A South Korean activist said three Americans held by North Korea have been transferred from a labor camp to a hotel outside Pyongyang in anticipation of a summit between Kim Jong-un and President Trump.
Citing information from a Pyongyang resident, Choi Sung-yong, who works with families of abducted South Koreans, reported that the prisoners were moved about a month ago, said Yonhap news agency.
Kim Dong Chul, a businessman and naturalized U.S. citizen who previously lived in Fairfax, Va., was arrested in North Korea’s special economic zone in October 2015 and accused of spying for the South Koreans, which Seoul denied. In a forced confession, Kim said he was guilty of espionage and spreading Christianity. Kim, 64, was sentenced to 10 years of hard labor.

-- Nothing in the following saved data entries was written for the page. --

Properties predicted by machine learning for known or invented materials

We ran ML-r²SCAN+rVV10 with HSE06 band edges on Pcca BiGaO3(001) on R-3 BaSnF6(10-10) and found that its VBO (BiGaO3 − BaSnF6) is 4.25 eV.
When the (012) surface of CaRu2Pd2 in Fddd is calculated with ML-DFT (r2SCAN), the vacuum work function is 3.96 eV.
When Er3B8H27 in I4/m is calculated with ML-r²SCAN+rVV10, the heat of formation is -0.29 eV/atom.
We ran ML-DFT (r2SCAN) on the potassium gallium molybdenum nitride KGa2Mo6N9 in I-4m2 and found that its predicted band-gap energy is 0.00 eV.
When a-Al0.81P0.15Si0.04O1.67 is calculated with ML-r²SCAN+rVV10 (remark: a learned potential made the glass), the formation energy is -3.07 eV/atom.
When GeSi2As in P-3m1 is calculated with ML-TASK, the predicted band-gap energy is 0.79 eV.
When Sc3CuAl3 intermetallic in Imm2 is calculated with ML-DFT (r2SCAN), the plasma frequency is 3.50 eV.
We ran ML-DFT (r2SCAN) on ScPd in contact with ZnO(000-1) and found that its interfacial energy is -3.93 J/m^2.
We ran ML-HSE06 + SOC on an InGaAs (In content 6.25%)/AlGaAs (Al content 31.25%) heterostructure, coherently strained to (001)-oriented Al0.3125Ga0.6875P (remark: this method failed a lab check) and found that its CBO (Al0.3125Ga0.6875As − In0.0625Ga0.9375As) is 0.06 eV.
When substitutional vanadium on the strontium site in SrAl2Sb2O7 in R32 is calculated with ML-r²SCAN with HSE06 band edges (remark: further charges may be stable), the trap level Et − Ev (0/-1) is 4.03 eV.
We ran ML-DFT (r2SCAN) on La6Mg12ZnIn3Ag4 in P21/c and found that its bulk resistivity at room temperature is 93 uOhm cm.
When the (3-2-12) surface plane of strontium nickel vanadium oxide SrNi2V2O8 in R-3 (from the bulk band edges) is calculated with ML-hybrid DFT (HSE06), the valence band maximum below the vacuum level is 8.04 eV.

Estimates, from a fitted model

# ML-estimated bulk modulus [GPa]; ML-estimated atomic volume [Å³]; ML-estimated heat of formation [eV/atom]
Cu₃Co 150, 11.6, 0.07
Mn₀.₈₀₁₅Ca₀.₁₄₁₄O 140, 11.3, -2.22
MgRu 130, 15.7, -0.02
SrSiPtO₅ 120, 12.8, -2.33
InRu 170, 16.6, -0.06
Co₂.₇Cu₀.₃Br₀.₉₈O₀.₀₅ 59, 15.8, -0.18
Ba₂Sr₃Li₈H₁₈ 35, 11.9, -0.54
ErSbSe 75, 25, -1.45
Li2VO3 [C2/m] 100, 8.7, -2.50
La₃P₂N₆ 130, 14.2, -1.45
Ti₃Si₀.₇₆Ge₀.₂₄C₂ 180, 12.0, -0.89
P₂NO₅F₃ 15, 13.7, -1.88
Te₂Pd₀.₉₂Au₀.₀₈ 63, 24, -0.29
CrGa₃Pd₆ 160, 14.5, -0.53
Ba2GeSi3 36, 28, -0.54
FeSb 80, 17.7, -0.08
Ir0.3Ru0.7 [Fm-3m] 320, 13.7, -0.01
Na₂PtBr₄ 15, 29, -1.23
Dy₃Cu₂Ni₆Ge₃Pb₃ 100, 17.0, -0.49
LaAl₀.₄₆Ni₄.₅₄ 130, 14.6, -0.32
Cd₂NiO₂Cu₂Ti₂ 140, 13.1, -1.01
Li₁.₉K₀.₁Te [Fm-3m, #225] 26, 24, -1.19
BTlSe2 29, 23, -0.31
NaCaF₃ 57, 13.8, -3.72
K₁.₆Na₀.₄MgC₂O₆ 55, 12.2, -2.15
Sr2MgO4 100, 13.8, -2.72
ScB₀.₂₅La₀.₇₅O₃ 160, 12.7, -3.80
In₀.₅₃₃₆B₀.₀₀₅₄Nb₃Te₄ 74, 25, -0.53
Gd2YTaH2O8 130, 11.8, -3.15
KEuCo₄As₄ 47, 18.4, -0.54
K₂PdBr₆ (potassium hexabromopalladate) 16, 30, -1.12
BaMg(TiO₃)₂ 130, 11.7, -3.35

1. Si/SiGe (Ge content 59.375%) heterostructure, coherently strained to (001)-oriented Si0.21875Ge0.78125: ML-HSE06 with spin–orbit coupling (remark: this method failed a lab check) valence band discontinuity ΔE_v (positive if higher in Si) -0.29 eV
2. PtAl in P213, Al and Pt on each other's sites, charge: 0: ML-DFT (r2SCAN) total energy change on exchanging the positions of two nearby atoms 3.25 eV
3. Ba2BiFeO5 in Pnma, Ba and Bi on each other's sites, charge: 0: ML-r2SCAN+rVV10 total energy change on exchanging the positions of two nearby atoms 1.81 eV
4. K3Ba2PuMoF13 in P2/c: ML-r2SCAN+U+rVV10 predicted VBM–CBM gap 1.79 eV
5. La2(CN2)3 in P4/mmm: ML-DFT (r2SCAN) ε_∞ (r2SCAN) 3.97
6. CrGe8Mo7 in C2/c: ML-DFT (r2SCAN) E_f -0.05 eV/atom
7. amorphous Al56B22Mg12Ti10 oxide: ML-DFT (r2SCAN) (remark: a learned potential made the glass) static dielectric constant ε_0 8.5
8. β-(In0.25Ga0.75)2O3/β-Ga2O3 heterostructure, coherently strained to (−201)-oriented β-In0.25Ga1.75O3: an ML model of a dielectric-dependent hybrid with spin–orbit coupling (remark: this method failed a lab check) valence band discontinuity ΔE_v (positive if higher in β-In0.5Ga1.5O3) 0.20 eV
9. 6H-SiC(000-1)–NiAl interface: ML-DFT (r2SCAN) interface energy per unit area 2.09 J m⁻²
10. rhombohedral CaGa2As2(10-14) deposited on rhombohedral CuInO2(01-12): ML-r2SCAN+rVV10 with HSE06 band edges valence band discontinuity ΔE_v (positive if higher in CaGa2As2) 2.06 eV
11. InP/In0.4375Al0.1875Ga0.375As heterostructure, coherently strained to (001)-oriented InP: ML-HSE06 with spin–orbit coupling (remark: this method failed a lab check) conduction band discontinuity ΔE_c (positive if higher in In0.4375Al0.1875Ga0.375As) -0.10 eV
12. F-43m AlAs(110) on Pc Ag2ZnSiS4(010): ML-r2SCAN+rVV10 with HSE06 band edges valence band discontinuity ΔE_v (positive if higher in AlAs) 1.01 eV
ML-r2SCAN meta-GGA predicts that Ho₅Sr₂₄(100) (I-43m, no. 217) has a work function φ of 2.6 eV.
ML-r2SCAN meta-GGA predicts that Tb₅Si₃B(11-20) (P6₃/mcm, no. 193) has a work function φ of 3.9 eV.
ML-r2SCAN meta-GGA gives the (201) surface of Ho2Hf2In (P4/mbm) a work function φ of 3.6 eV.
ML-r2SCAN meta-GGA gives MnNi₃Zn₄(100) (Immm, no. 71) a work function φ of 4.5 eV.
ML-r2SCAN meta-GGA predicts that the (211) surface of Ga8In (I4/mmm) has a work function φ of 4.2 eV.
ML-r2SCAN meta-GGA predicts that Ga₃WZn₂(021) (Cmmm, no. 65) has a work function φ of 4.3 eV.
ML-r2SCAN meta-GGA predicts that ScIn₂Ga(103) (P4/mmm, no. 123) has a work function φ of 4.0 eV.
ML-r2SCAN meta-GGA gives Sr₂Sb(101) (I4/mmm, no. 139) a work function φ of 2.3 eV.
Values estimated by a neural network (not simulated directly).

Q: What does ML-r²SCAN give for Ca2Cd2IrPdO8 in P2/c (temperature: 300)?
A: The mean κ_lat at 300 K with no phonon–isotope scattering (r2SCAN phonon BTE) is 5.0 W/(m·K).

Task: estimate the ML-r²SCAN result for c-BN(001) with a ScPd overlayer.
Answer: interfacial energy γ 2.25 J/m2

Values estimated by a neural network for real and hypothetical materials.

When LaTa<sub>3</sub>O<sub>9</sub> [P1, triclinic] is calculated with ML-r²SCAN, the formation energy per atom is -3.30 eV/atom. When NiCr<sub>3</sub>Ru<sub>4</sub>(BO<sub>3</sub>)<sub>8</sub> [P1, triclinic] is calculated with ML-r²SCAN, the formation energy per atom is -2.04 eV/atom.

- RbAlSe2 [P-4m2]: ML-r2SCAN+rVV10 predicted derivative of the smallest direct gap with respect to ln V -3.33 eV
- K3Ge14 [#2]: ML-r2SCAN+rVV10 V/N 24.7 Å³ per atom
- Fe4PtIn5 [#123]: ML-r²SCAN Im ε_inter at ħω = 0.5 eV 59
- Ta5Nb2W5 [C2/m]: ML-r²SCAN optical dielectric constant (real part, 633 nm) -1.1
- BaF2(110) on top of SnTe(100): ML-r2SCAN+rVV10 interface dipole barrier -1.25 eV
- Ba7Nb4MoO20 [P3m1]: ML-r2SCAN+rVV10 m*_DOS,h 7.8 m_0
- CuAuGeSe3 [#43]: ML-r2SCAN+rVV10 DOS effective mass md* of the conduction band 0.57 m_0
- Y3ZnAl2 [P4/mmm]: ML-GGA-PBEsol V/N 22.4 Å³ per atom
- ZnPt2O6 [P-31m]: ML-r²SCAN Im ε_inter at ħω = 2 eV 1.79
- Nb2SiTe4 [#14], N_Te: ML-r2SCAN+rVV10 with HSE06 band edges (remark: further charges may be stable) (0/-) charge transition level below the CBM 0.17 eV
- Ta2O2(SO4) [#18]: ML-r2SCAN+rVV10 shifted to the HSE06 gap Abbe value 13.9
- calcium chromate(VI) [#12]: ML-HSE06, of the electrons alone, at long wavelengths index of refraction (n) 1.74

Machine-learning estimates for real and hypothetical materials (not first-principles results)

Formula, Space group, Case, Method, Remark, Transition level below conduction band (0/-1) [eV]
InAl3As4, P-43m, vanadium incorporated on the In sublattice, ML-HSE06, further charges may be stable, 0.5
SrNbSbO6, P-31c, Sb vacancy defect (Vac_Sb), ML-HSE06, further charges may be stable, 2.1
LaGa3O6, P2_1/c, Sb incorporated on the La sublattice (Sb_La), ML-HSE06, further charges may be stable, 0.8
BaCuLaTe2Se, Cmcm, Ba vacancy defect (Vac_Ba), ML-HSE06, further charges may be stable, 1.4
CdGaON, Pca21, Li on Cd's site, ML-HSE06, further charges may be stable, 0.9
ZnGa2Te4, I-4, Ni incorporated on the Zn sublattice (Ni_Zn), ML-HSE06, further charges may be stable, 0.8
Hf3ZrO8, I-42m, Bi on Hf's site, ML-r2SCAN with HSE06 band edges, further charges may be stable, 3.8
Sr3InRhO6, R-3c, B incorporated on the O sublattice (B_O), ML-r2SCAN with HSE06 band edges, further charges may be stable, 1.2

Estimates, from a fitted model

For each compound: ML-estimated shear modulus [GPa]; ML-estimated hardness H [gigapascals]; ML-estimated bulk modulus [GPa]
Sr3Tb2In6O15: 66, 7.2, 140
BaCa4Ni3W2S14: 26.9, 2.99, 53
Ca3Al2Mn3O12: 96, 12.0, 160
cerium diphosphide: 48.9, 6.0, 79
Hf6AlSiO4: 97, 11.6, 200
Ag0.65Ge0.35: 24.5, 2.30, 90
GaOCl: 21.2, 3.17, 32
GdAs4Ga3: 36.5, 5.3, 72
BeAl2Te4: 23.1, 2.78, 40
TmNi4Te (P6/mmm, No. 191): 48.3, 4.61, 130
ErNi2C2: 73, 6.6, 170
Imm2 Mg2SiRb2O5: 35.3, 5.3, 70
Ti3Sn0.45Ge0.55C2: 122, 3.43, 170
Cr2SiCo (P6_3/mmc, No. 194): 110, 10.3, 190
C0.92O0.08: 69, 28.1, 90
TmNi4P: 74, 6.8, 170
SCo2Al10: 62, 5.5, 100
HoPt2B2C: 89, 9.3, 220
SrGd2In2O7: 67, 7.8, 150
tin tetrachloride (P2_1/c, No. 14): 4.34, 0.54, 7.6
cobalt(III) oxide: 113, 16.4, 240
Pt0.9Ru0.1: 73, 1.09, 270
Y1.2Er0.8Ni1.9Mg: 28.0, 3.60, 70
NbHgGa (P6_3/mmc, No. 194): 68, 3.14, 130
# Predictions of a model fitted to DFT for known or invented materials

[ML-r2SCAN+rVV10] Fe(110) on Al-ended Ti2AlC(0001) (211 MAX structure) (remark: this method failed a lab check): work of separation = 3.87 J/m²
[ML-r2SCAN+rVV10] Pd(001) bonded to YTaO4(−111) (remark: this method failed a lab check): work of separation = 1.12 J/m²
[ML-r2SCAN+rVV10] Ta(110) bonded to Nb-ended NbB2(0001) (remark: this method failed a lab check): work of separation = 5.48 J/m²
[ML-r2SCAN+rVV10] Ga(010) bonded to Ti-ended TiB2(0001) (remark: this method failed a lab check): work of separation = 3.80 J/m²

* LaSc8SnS8 (P1): ML-r2SCAN+rVV10 E$_{coh}$ per atom 5.7 eV/atom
Estimates, from a fitted model

For each compound: ML-estimated band gap [electronvolts]; ML-estimated rigidity modulus [GPa]; ML-estimated thermal conductivity [W/(cm K)]
Ba2Sm0.9Gd0.1InTe5, 1.32, 17, 0.0060
ErGa3Pb2O8, 3.57, 34, 0.018
NaCd(BS2)3, 3.03, 11, 0.019
Li0.9Na0.1I, 5.82, 11, 0.0076
Cs0.7Rb0.3GdS2, 3.72, 25, 0.015
Dy3MoS2O5I, 2.04, 35, 0.019
Cd0.1Ga0.96Te0.04As0.9, 1.23, 40, 0.075
CI0.3Br0.7F3, 4.75, 4.3, 0.012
Q: What does ML-HSE06 with spin–orbit coupling give for the InxAl1−xAs (x = 0.9375)–magnesium selenide heterointerface on a (001) InP substrate?
A: The estimated bandgap of In0.9375Al0.0625As is 0.48 eV.

Task: estimate the ML-HSE06 with spin–orbit coupling result for Al0.5625Ga0.4375As/In0.1875Al0.8125As0.75Sb0.25 on InP(110).
Answer: estimated bandgap of Al0.5625Ga0.4375As 1.3 eV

Co2In9Pd (P4/mmm) / ML-r²SCAN / plasma frequency ωp: 3.8 eV
NiBe2 (R3m) / ML-r²SCAN / plasma frequency ωp: 5.0 eV
Y2PtAg (P-3m1) / ML-r²SCAN / plasma frequency ωp: 4.2 eV
Nb4Rh (R-3m) / ML-r²SCAN / plasma frequency ωp: 5.1 eV
Ta2CuGa2 (C2/m) / ML-r²SCAN / plasma frequency ωp: 3.5 eV
Mg3MnGe3Pt6 (Pmna) / ML-r²SCAN / plasma frequency ωp: 3.5 eV
Sc4Ir2Zr (Cmmm) / ML-r²SCAN / plasma frequency ωp: 2.9 eV
Y2Ru5AlSi2 (P4/mbm) / ML-r²SCAN / plasma frequency ωp: 3.2 eV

Tony Kim, also known as Kim Sang-duk, 59, was a professor at China’s Yanbian University of Science and Technology who had been visiting to teach at Pyongyang University of Science and Technology, the only private college in the country with a sizable foreign staff, for a period of several weeks. Kim had also been a humanitarian aid worker in North Korea and helped deliver critical foreign aid to regions devastated by 2016 floods. He and his wife were arrested in April as they tried to fly out of the country; she was released while he was detained and accused of committing hostile acts.
Kim Hak-Song, 55, was working in agricultural development at Pyongyang University of Science and Technology, managing experimental research to address the country’s food shortage. He was arrested in May. Like Kim Dong Chul, Tony Kim and former hostage Kenneth Bae, Kim Hak-Song is a Christian.
Trump said Tuesday that he expected the location of his meeting with Kim to be revealed in a “couple of days.”
While possible sites for a neutral-ground meeting between the two have included Mongolia and Singapore, Trump has appeared this week to be angling for a meeting in the Korean demilitarized zone.
“There’s something that I like about it because you’re there, you’re actually there. Where, if things work out, there’s a great celebration to be had on the site, not in a third-party country,” Trump told reporters Monday. “It has the chance to be a big event.”
North Korea faces a wrongful death lawsuit filed last month by the family of Otto Warmbier, a 22-year-old University of Virginia student held hostage by the Kim regime and returned to the United States just days before he passed away from the effects of brutal torture.
The lawsuit states that when Otto was returned to the airport in Cincinnati last year, his parents were “stunned to see his condition.”
“Otto was blind and deaf. He had a shaved head, a feeding tube coming out of his nose, was jerking violently and howling, and was completely unresponsive to any of their efforts to comfort him,” the lawsuit states. “They also noticed that his once straight teeth were now misaligned and had been forced into abnormal positions, particularly in the front of his mouth.”